I do feel like a kancheong beaver at times. Sometimes I just absent-mindedly think out loud and mutter to myself, much to the amusement and confusion of my friends. But my anxieties are not uncalled for; with a schedule like mine, you’ll be a beaver too (but I’m still the cutest beaver).

Next Monday, I have to submit my final project for draping class. The weightage is 40% And I’m also only 40% there. Yet I don’t feel like I’m anywhere near to completion. What if I can’t finish?! Confirm supp paper terminal one!

Also on Monday, I’m having my french oral test with Mr. Cute French-but-reportedly-gay. Wah lao, wait I mutter like a gibbering german how?! Wait I blush like a lebanese how?!

Then on Thursday I have to hand in all my advanced CAD assignments (5-6 of them) that I have NEVER bothered hand in. I’m on the brink of debarrment (pontang too many times already) , which enroutes to supp paper terminal and Mr. Manicure is giving me one last chance to redeem myself. I cannot go supp paper terminal!

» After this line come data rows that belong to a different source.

{"formula": "NbRh/InGaP2 (001)", "xc": "ML-DFT-r2SCAN", "γ_int [J/m^2]": 0.0}
{"formula": "In2ZnSiP4", "sg": "I-4", "xc": "ML-DFT-r2SCAN", "predicted VBM–CBM gap [eV]": 1.7}
{"formula": "Ag host with In solute at T = 600 K", "xc": "ML-DFT-r2SCAN", "free energy of solute segregation to grain boundaries [eV]": -0.1}
{"formula": "amorphous Al0.5Si0.5O0.91N0.56", "xc": "ML-r2SCAN+rVV10", "remark": "a learned potential made the glass", "mass density (ρ) [g cm⁻³]": 2.9}
{"formula": "NbGa3Ba3Ge2O14", "sg": "P321", "case": "neutral O vacancy (V_O), μ_O at the O-rich limit", "xc": "ML-DFT-r2SCAN", "energy of formation [eV]": 3.7}
{"formula": "PtGeS3", "sg": "C2/m", "case": "S on the Ge site (S_Ge)", "xc": "ML-DFT-HSE06", "remark": "further charges may be stable", "trap level Et − Ev (0/+) [eV]": 0.8}
{"formula": "MoSi2 (001)/Cu2MgSiSe4 (010) stack", "xc": "ML-r2SCAN+rVV10", "remark": "this method failed a lab check", "work of interfacial separation [J/m^2]": 1.0}
{"formula": "RhNi4InZn8Sr2", "sg": "I4mm", "xc": "ML-DFT-r2SCAN", "bulk elastic modulus [GPa]": 83}
{"formula": "YBO2Se", "sg": "Cmc21", "case": "B-site S (S_B)", "xc": "ML-DFT-HSE06", "remark": "further charges may be stable", "trap level Et − Ev (0/+) [eV]": 1.0}
{"formula": "KRb3Cl6", "sg": "F-43m", "xc": "ML-r2SCAN+rVV10", "electron effective mass [m_0]": 6}
{"formula": "(20-3) SbO5P surface", "sg": "Cc", "xc": "ML-DFT-r2SCAN", "E_surf [J/m^2]": 1.3}
{"formula": "SnCdAg2Te4", "sg": "I-42m", "case": "Cd-site Li (Li_Cd)", "xc": "ML-r2SCAN with HSE06 band edges", "remark": "further charges may be stable", "trap level Et − Ev (−/0) [eV]": 0.0}
{"formula": "Ru3Re2Ta4Li2", "sg": "I4/mmm", "xc": "ML-DFT-r2SCAN", "Drude plasma frequency [eV]": 3.3}
{"formula": "a-HfO2/crystalline Nb3Mg interface, with 4.5 O/nm² at the interface", "xc": "ML-DFT-r2SCAN", "remark": "a learned potential made the glass", "unrelaxed Wad [J/m^2]": 3.0}
{"formula": "ZrSiS/1L-MoSe2", "xc": "ML-r2SCAN+rVV10", "work per unit area to rigidly separate the interface [J/m^2]": 0.3}
{"formula": "SnSc2C", "sg": "R-3m", "xc": "ML-DFT-PBEsol", "room-temperature resistivity [μΩ-cm]": 16}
# Surrogate-model predictions for possibly hypothetical materials

ML-r²SCAN+rVV10 gives P4/mmm NbIr(100) on I4/m Nb5Te4(100), fit 2 (remark: this method failed a lab check) an ideal work of separation (W_sep) of 2.07 J m-2. ML-r²SCAN+rVV10 gives Fm-3m Ba2MgWO6(111) on I-42d ZnSnSb2(110) (remark: this method failed a lab check) an ideal work of separation (W_sep) of 0.56 J m-2. ML-r²SCAN+rVV10 predicts that Fm-3m NaBr (100)/Pbam Pb3O4 (100) (remark: this method failed a lab check) has an ideal work of separation (W_sep) of 0.34 J m-2. ML-r²SCAN+rVV10 gives R-3m NaYS2 (0001)/I-42d CuInTe2 (110) (remark: this method failed a lab check) an ideal work of separation (W_sep) of 0.28 J m-2. ML-r²SCAN+rVV10 predicts that Fm-3m LiBr (100)/Ia-3 In2O3 (100) (remark: this method failed a lab check) has an ideal work of separation (W_sep) of 0.92 J m-2. ML-r²SCAN+rVV10 gives Im-3m Ta (110)/P-3m1 BaMg2As2 (0001) (remark: this method failed a lab check) an ideal work of separation (W_sep) of 1.85 J m-2. ML-r²SCAN+rVV10 predicts that Fm-3m Rh (110)/Fm-3m ThGe (100) (remark: this method failed a lab check) has an ideal work of separation (W_sep) of 4.27 J m-2. ML-r²SCAN+rVV10 predicts that I41/amd TiO2 (101)/P4/nmm CaHBr (001) (remark: this method failed a lab check) has an ideal work of separation (W_sep) of 0.25 J m-2. ML-r²SCAN+rVV10 predicts that Fd-3m ZnGa2O4 (111)/Pnnm FeP2 (001) (remark: this method failed a lab check) has an ideal work of separation (W_sep) of 2.37 J m-2. ML-r²SCAN+rVV10 gives Fm-3m Ir (111)/R-3c Ga2O3 (01-12) (remark: this method failed a lab check) an ideal work of separation (W_sep) of 2.01 J m-2. ML-r²SCAN+rVV10 gives Fm-3m CaS (100)/I-42d ZnGeP2 (110) (remark: this method failed a lab check) an ideal work of separation (W_sep) of 0.42 J m-2. ML-r²SCAN+rVV10 gives P63/mmc MoSe2 (0001)/Fm-3m HfO2 (111) (remark: this method failed a lab check) an ideal work of separation (W_sep) of 0.40 J m-2.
Task: estimate the ML-r2SCAN+rVV10 result for amorphous Ta58Hf22Sb20 oxide (remark: a learned potential made the glass).
Answer: elastic modulus 100 GPa

Task: estimate the ML-r²SCAN result for W40Mo53B7 glass (remark: a learned potential made the glass; the modulus is about 15% above a fully relaxed glass's).
Answer: elastic modulus 203 GPa

Q: What does ML-r2SCAN+rVV10 give for P26Ga18Sb14Te42 glass (remark: a learned potential made the glass)?
A: The elastic modulus is 29.4 GPa.

Task: estimate the ML-r2SCAN+rVV10 result for amorphous Mo88La12 oxide (remark: a learned potential made the glass).
Answer: elastic modulus 42.0 GPa

Q: What does ML-r2SCAN+rVV10 give for Nb44Ni26H30 glass (mass density 2.530 g cm⁻³) (remark: a learned potential made the glass)?
A: The elastic modulus is 182 GPa.

Q: What does ML-r²SCAN give for Ge61B29Zn10 glass (remark: a learned potential made the glass; the modulus is about 15% above a fully relaxed glass's)?
A: The elastic modulus is 97 GPa.

Task: estimate the ML-r2SCAN+rVV10 result for 50.9HfO2–21.2Nb2O5–19.4SiO2–8.5TeO2 glass (mol%) (remark: a learned potential made the glass).
Answer: elastic modulus 90 GPa

Task: estimate the ML-r2SCAN+rVV10 result for Sr36N34Si24C6 glass (mass density 2.467 g cm⁻³) (remark: a learned potential made the glass).
Answer: elastic modulus 67 GPa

{"compound": "Al2MnSeS3", "space_group": "No. 1", "system": "at 300 K", "method": "ML-DFT-r2SCAN", "isotopically pure lattice thermal conductivity [W/(m K)]": 9.2}
{"compound": "cubic double perovskite MoZnSr2O6", "method": "ML-DFT-r2SCAN", "average lattice thermal conductivity κL at room temperature without isotope scattering (Boltzmann transport equation, r2SCAN) [W/(m K)]": 2.74}
{"compound": "Ga2O(PO4)", "space_group": "P-1", "system": "at 300 K", "method": "ML-DFT-r2SCAN", "isotopically pure lattice thermal conductivity [W/(m K)]": 3.01}
{"compound": "ZnMnBa2Sb2Te4S4", "space_group": "No. 9", "system": "temperature: 300", "method": "ML-r2SCAN+rVV10", "average lattice thermal conductivity κL at room temperature without isotope scattering (Boltzmann transport equation, r2SCAN) [W/(m K)]": 0.54}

Learned estimates of DFT results for materials that may not exist (not calculations).

We ran ML-r2SCAN+rVV10 shifted to the HSE06 gap on Br6Fr2LuNa (space group Fm-3m) and found that its RI (long-wavelength limit) is 1.80.

We ran ML-DFT-HSE06 on a Br dopant on a Se site in CsCu2NbSe4 (space group Ama2) (remark: further charges may be stable) and found that its (0/-1) acceptor level below the conduction band is 0.07 eV.

We ran ML-r2SCAN+U on Mg3CoFeO6 (space group R-3c) and found that its F_vib including zero-point energy at 298 K is 54 meV/atom.

When Na3PaS4 (space group Cmmm) is calculated with ML-r2SCAN+rVV10, the electron DOS mass mde is 14.0 m_0.

When CrSe3Sr6V2 (space group P422) is calculated with ML-DFT-r2SCAN, the imaginary part of the dielectric constant due to interband transitions at 0.75 eV is 11.2.

We ran ML-r2SCAN+rVV10 on a Rh (100) (Fm-3m)/AgAlSe2 (110) (I-42d) stack and found that its dipole potential step across the interface is 0.24 eV.

We ran ML-r2SCAN+rVV10 on AgBa2GeTe4 (space group I-42m) and found that its C44 is 13.2 GPa.

When AcBr3I3Li9O6U (space group Pm) is calculated with ML-DFT-r2SCAN, the mh* (DOS) is 2.69 m_0.

When H at an interstitial site in barium copper tin sulfide (BaCu2SnS4) (space group P3_121) (in the growth regime where the defect forms most readily) is calculated with ML-r2SCAN with HSE06 band edges (remark: further charges may be stable), the formation energy (charge 0, Fermi level at VBM) is 1.97 eV.

We ran ML-DFT-r2SCAN on Al2GaNiPt2Sc2W4 (space group Amm2) and found that its mean atomic volume is 15.8 Å^3/atom.

We ran ML-DFT-r2SCAN on BPt2Sc (space group P6_222) and found that its Im(ε) at 633 nm is 20.1.

When ordered AlAs0.75Sb0.25 (space group P-43m) (at T = 300 K) is calculated with ML-r2SCAN+rVV10, the median phonon scattering time for heat-carrying modes is 121 ps.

Also on Thursday, I have a group project submission which requires us to do up 3 wearable art costumes. At this point, we just laid our needle-poked hands on the materials, but we haven’t even begin on them. And I still owe Mr. Manicure my knitting assignment which I’m probably giving up on cause I can’t knit to save my life, and I simply do not have the time to learn now.

Then on friday I have a 2 report to hand in. One requires us to do sourcing on the net, and we need the goddamn samples. Wah lao, by the time they air-mail over, I guess I’m already shrivelled up like Nicole Ritchie liao.

Brokeback mountain? More like BroKENback mountain.

Back-breaking mountain load of work.